- Republicans in the Tennessee legislature just expelled a member for leading a gun reform protest in the House of Chambers.
- The Tennessee House of Representatives voted 75-25 on Thursday to expel state Rep. Justin Jones.
- Jones was one of three Democrats in the state House who participated in the protest following an elementary school shooting.
A week after he participated in a protest in the Tennessee House of Representatives, GOP state representatives voted to expel state Rep. Justin Jones.
The Tennessee House voted 75-25 on Thursday to expel Jones. He's one of three Democrats in the Tennessee House of Representatives who led a disruptive protest with a megaphone on March 30 to call for gun law reform after a shooter killed six people at a private elementary school in Nashville just days prior.

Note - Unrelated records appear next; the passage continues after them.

Simulation summary

| compound | space group | system | method | remark | result |
|---|---|---|---|---|---|
| chalcopyrite CuInS$_{2}$ | I$\bar{4}$2d, no. 122 | Sn$_{\mathrm{In}}$ | r²SCAN with HSE06 band edges | - | E(+1/0) - E$_{VBM}$ 1.14 eV; donor ionization energy (+1/0) 0.05 eV |
| N$_{12}$P$_{6}$SZn$_{4}$ | I$\bar{4}$3m, no. 217 | S$_{\mathrm{N}}$ | HSE06 | - | E(+1/-1) - E$_{VBM}$ 4.16 eV; E$_{CBM}$ - E(+1/-1) 1.67 eV |
| Al$_{4}$InSb$_{5}$ | Imm2, no. 44 | Co$_{\mathrm{In}}$ | HSE06 | further charges may be stable | E(-1/-2) - E$_{VBM}$ 1.54 eV; E$_{CBM}$ - E(-1/-2) 0.07 eV |
| 4H-SiC | P63mc | B on Si's site next to O on C's site | r2SCAN | - | E(+1/0) - E$_{VBM}$ 2.40 eV |
| MgO | - | F$_{\mathrm{O}}$ | PBE0 | at or just beyond a band edge in HSE06 | E(+1/-1) - E$_{VBM}$ 7.25 eV; E$_{CBM}$ - E(+1/-1) 0.03 eV |
| kesterite BeCu$_{2}$Se$_{4}$Sn | - | vanadium substituting for Sn | r²SCAN with HSE06 band edges | - | E(+1/0) - E$_{VBM}$ 0.16 eV; donor ionization energy (+1/0) 1.04 eV; acceptor ionization energy (0/-1) 0.69 eV; E$_{CBM}$ - E(0/-1) 0.51 eV |
| BiTeO4 | C2 | F on O's site, site 4c at 0.1 0.3 0.36 | r²SCAN with HSE06 band edges | - | E(+1/-1) - E$_{VBM}$ 2.45 eV; E$_{CBM}$ - E(+1/-1) 1.29 eV |
| As$_{2}$CaGa$_{2}$ | P6$_{3}$/mmc, no. 194 | H$_{\mathrm{i}}$ | HSE06 | - | acceptor ionization energy (0/-1) 0.00 eV; E$_{CBM}$ - E(0/-1) 0.48 eV |
| BGa$_{7}$N$_{8}$ | Cm, no. 8 | Ga$_{\mathrm{N}}$, Wyckoff site 4b, x = 0.08, y = 0.28, z = 0.53 | HSE06 | further charges may be stable | E(+1/0) - E$_{VBM}$ 2.30 eV; donor ionization energy (+1/0) 1.12 eV; acceptor ionization energy (0/-1) 2.96 eV; E$_{CBM}$ - E(0/-1) 0.47 eV |
| LuNbO4 | P2/c | Lu vacancy | HSE06 | - | E(-1/-3) - E$_{VBM}$ 1.49 eV; E$_{CBM}$ - E(-1/-3) 3.48 eV |
| AgBiCa$_{2}$S$_{4}$ | Fmm2, no. 42 | Bi$_{\mathrm{Ca}}$ | HSE06 | - | E(+1/0) - E$_{VBM}$ 1.31 eV; donor ionization energy (+1/0) 0.00 eV |
| wurtz-stannite Ag$_{2}$CdGeS$_{4}$ | - | V$_{\mathrm{S}}$, Wyckoff site 4b, x = 0.23, y = 0.83, z = 0.88 | r²SCAN with HSE06 band edges | further charges may be stable | E(+2/0) - E$_{VBM}$ 0.55 eV; E$_{CBM}$ - E(+2/0) 1.21 eV |
| Cd$_{8}$SeTe$_{7}$ | F$\bar{4}$3m, no. 216 | Te$_{\mathrm{Cd}}$, reduced coordinates (0.62, 0.62, 0.62), position 16e | r²SCAN+rVV10 with HSE06 band edges | further charges may be stable | E(+2/+1) - E$_{VBM}$ 0.08 eV; E$_{CBM}$ - E(+2/+1) 1.32 eV; E(+1/0) - E$_{VBM}$ 0.28 eV; donor ionization energy (+1/0) 1.12 eV |
| rutile O$_{2}$Sn | P4$_{2}$/mnm, no. 136 | C$_{\mathrm{O}}$ | r2SCAN | C_O(+4) may not be converged; the host may rearrange around C_O(+4) | E(+4/+2) - E$_{VBM}$ 0.50 eV |
| diamond (C) | - | Al$_{\mathrm{C}}$-C$_{\mathrm{i}}$ complex | r2SCAN | - | acceptor ionization energy (0/-1) 1.88 eV; E(-1/-2) - E$_{VBM}$ 3.47 eV |
| Ba$_{2}$BiMgSb | Cmc2$_{1}$, no. 36 | C$_{\mathrm{Sb}}$ | r²SCAN+rVV10 with HSE06 band edges | - | E(+1/0) - E$_{VBM}$ 0.18 eV; donor ionization energy (+1/0) 1.01 eV; acceptor ionization energy (0/-1) 0.68 eV; E$_{CBM}$ - E(0/-1) 0.51 eV |
| O$_{5}$V$_{2}$ | Pnma, no. 62 | O$_{\mathrm{i}}$ | DD-RSH-CAM | - | E(+4/+2) - E$_{VBM}$ 0.68 eV; E$_{CBM}$ - E(+4/+2) 4.25 eV; E(+2/+1) - E$_{VBM}$ 3.00 eV; E$_{CBM}$ - E(+2/+1) 1.92 eV; E(+1/0) - E$_{VBM}$ 3.60 eV; donor ionization energy (+1/0) 1.33 eV |
| CdMg$_{2}$Te$_{3}$ | Cc, no. 9 | V$_{\mathrm{Mg}}$, 4a position with (x, y, z) = (0, 0.08, 0) | r²SCAN+rVV10 with HSE06 band edges | further charges may be stable | E(-1/-2) - E$_{VBM}$ 1.34 eV; E$_{CBM}$ - E(-1/-2) 1.37 eV |
| alpha-Al2O3 | R-3c | Ca on Al's site next to interstitial Cu | r2SCAN | the host may rearrange around Ca_Al–Cu_i(-2) | E(0/-2) - E$_{VBM}$ 6.53 eV |
| orthorhombic O$_{3}$SnSr | Pnma, no. 62 | Li$_{\mathrm{Sr}}$ | r²SCAN with HSE06 band edges | - | acceptor ionization energy (0/-1) 0.75 eV; E$_{CBM}$ - E(0/-1) 2.78 eV |
| O$_{8}$Sn$_{3}$Ti | Immm, no. 71 | Al$_{\mathrm{Sn}}$, Wyckoff site 2b, x = 0, y = 0.5, z = 0.5 | r²SCAN with HSE06 band edges | - | acceptor ionization energy (0/-1) 0.75 eV; E$_{CBM}$ - E(0/-1) 3.01 eV |
| AsMg$_{2}$N$_{3}$ | Cmc2$_{1}$, no. 36 | N$_{\mathrm{i}}$ | HSE06 | further charges may be stable | E(+3/+2) - E$_{VBM}$ 0.23 eV; E$_{CBM}$ - E(+3/+2) 3.87 eV; E(+2/+1) - E$_{VBM}$ 0.60 eV; E$_{CBM}$ - E(+2/+1) 3.50 eV; E(+1/0) - E$_{VBM}$ 1.05 eV; donor ionization energy (+1/0) 3.05 eV |
| Ge$_{2}$S$_{4}$Si | P2$_{1}$/c, no. 14 | F$_{\mathrm{S}}$, reduced coordinates (0.25, 0.54, 0.41), position 4e | r²SCAN+rVV10 with HSE06 band edges | further charges may be stable | E(+1/-1) - E$_{VBM}$ 2.00 eV; E$_{CBM}$ - E(+1/-1) 1.04 eV |
| baddeleyite (O$_{2}$Zr) | - | Ge$_{\mathrm{Zr}}$-Ti$_{\mathrm{Zr}}$ complex | PBE0 | - | E(+1/0) - E$_{VBM}$ 1.10 eV; E(0/-2) - E$_{VBM}$ 4.10 eV; E(-2/-3) - E$_{VBM}$ 4.45 eV |
| InSbSe | Cm, no. 8 | Br$_{\mathrm{Se}}$, 2a position with (x, y, z) = (0.89, 0, 0.22) | r²SCAN+rVV10 with HSE06 band edges | - | E(+1/-1) - E$_{VBM}$ 1.29 eV; E$_{CBM}$ - E(+1/-1) 0.22 eV |
| orthorhombic GeS$_{2}$ | - | Sb$_{\mathrm{Ge}}$, Wyckoff site 16b, x = 0.12, y = 0.11, z = 0.27 | HSE06 | - | E(+1/0) - E$_{VBM}$ 1.82 eV; donor ionization energy (+1/0) 1.70 eV; acceptor ionization energy (0/-1) 2.15 eV; E$_{CBM}$ - E(0/-1) 1.37 eV |
| S$_{3}$Sb$_{4}$Se$_{3}$ | P2$_{1}$/m, no. 11 | V$_{\mathrm{S}}$, reduced coordinates (0.06, 0.25, 0.88), position 2e | HSE06 | further charges may be stable | E(+2/-2) - E$_{VBM}$ 1.19 eV; E$_{CBM}$ - E(+2/-2) 0.38 eV |
| ZrSiO4 | I41/amd | N on O's site next to P on Si's site | PBE0 | the host may rearrange around N_O–P_Si(+3) | E(+3/+2) - E$_{VBM}$ 0.97 eV |
| O$_{7}$PbTi$_{3}$ | P2$_{1}$/m, no. 11 | Mn$_{\mathrm{Ti}}$, reduced coordinates (0.55, 0.25, 0.9), position 2e | HSE06 | - | acceptor ionization energy (0/-1) 1.30 eV; E$_{CBM}$ - E(0/-1) 2.01 eV; E(-1/-2) - E$_{VBM}$ 2.41 eV; E$_{CBM}$ - E(-1/-2) 0.90 eV |
| GaInO$_{3}$ II | - | O$_{\mathrm{i}}$ | r²SCAN with HSE06 band edges | - | E(+2/+1) - E$_{VBM}$ 0.45 eV; E$_{CBM}$ - E(+2/+1) 2.83 eV; E(+1/0) - E$_{VBM}$ 1.13 eV; donor ionization energy (+1/0) 2.14 eV; E(0/-2) - E$_{VBM}$ 2.65 eV; E$_{CBM}$ - E(0/-2) 0.63 eV |
| Ca4Al6O13 | I-43m | Si on Al's site | HSE06 | - | E(+1/0) - E$_{VBM}$ 5.40 eV; donor ionization energy (+1/0) 0.16 eV |
| monoclinic HfO2 | P21/c | Mg on Hf's site | HSE06 | the host may rearrange around Mg_Hf(+2); the host may rearrange around Mg_Hf(+1) | E(+2/+1) - E$_{VBM}$ 0.16 eV; E$_{CBM}$ - E(+2/+1) 5.53 eV |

At the protest last Thursday, Jones, alongside Democratic state Reps. Justin Pearson and Gloria Johnson, walked towards the floor's podium between bill debates, shouting without having permission to address the chamber, which is not allowed under the rules of the legislature.
Protestors flanked the chamber's galleries and chanted for gun reform, along with the three lawmakers, and a recess was called within minutes. After the action, Republican House leadership in the legislature introduced three nearly identical motions to expel the representatives.
On Thursday, the motion to expel Rep. Johnson failed with the vote tally reaching 65-30.
"I want to stop the guns before they ever get to the schoolhouse doors," Johnson told Insider last Thursday, after the protest. "Not ready for a war when they get there. Let's keep them from ever getting there. We can do that."
Tennessee House Speaker Cameron Sexton said on Monday that the actions committed by the Democrats in the House of Chambers "are and always will be unacceptable." Following the raucous protest last week, he compared the three Democrats to insurrectionists who violently attempted to stop the certification of the 2020 election results and chanted about killing the likes of former Vice President Mike Pence and then-House Speaker Nancy Pelosi.
"What they did today was equivalent, at least equivalent, maybe worse depending on how you look at it, to doing an insurrection in the State Capitol," Sexton said.
Expelling someone from the Tennessee House of Representatives is a rare occurrence and requires two-thirds of members to vote in favor to expel someone. Republicans in the state control the House by a large margin — of the 99 seats in the Tennessee House, 75 are held by Republicans, 23 by Democrats, and one is vacant.
Only two members of the Tennessee House have been expelled over the last 157 years. One, according to CNN, was in 1980 after the body found the representative guilty of accepting a bribe. The second was in 2016 over sexual harassment allegations.
Jones noted the rarity of his expulsion in a speech in the Tennessee House of Chambers on Thursday, pointing out that former domestic abusers and an "admitted child molester" harmoniously worked in space without an expulsion.
—philip lewis (@Phil_Lewis_) April 6, 2023
Until Jones' seat is filled in a special election, his county commission can appoint an interim lawmaker. This can also be, according to NPR, the expelled member. Jones could also return to his former seat after running for office again.
President Joe Biden addressed the Tennessee House leadership's focus on expelling the three, calling the move, "undemocratic."
"Three kids and three officials gunned down in yet another mass shooting. And what are GOP officials focused on?" Biden tweeted on Thursday. "Punishing lawmakers who joined thousands of peaceful protesters calling for action. It's shocking, undemocratic, and without precedent."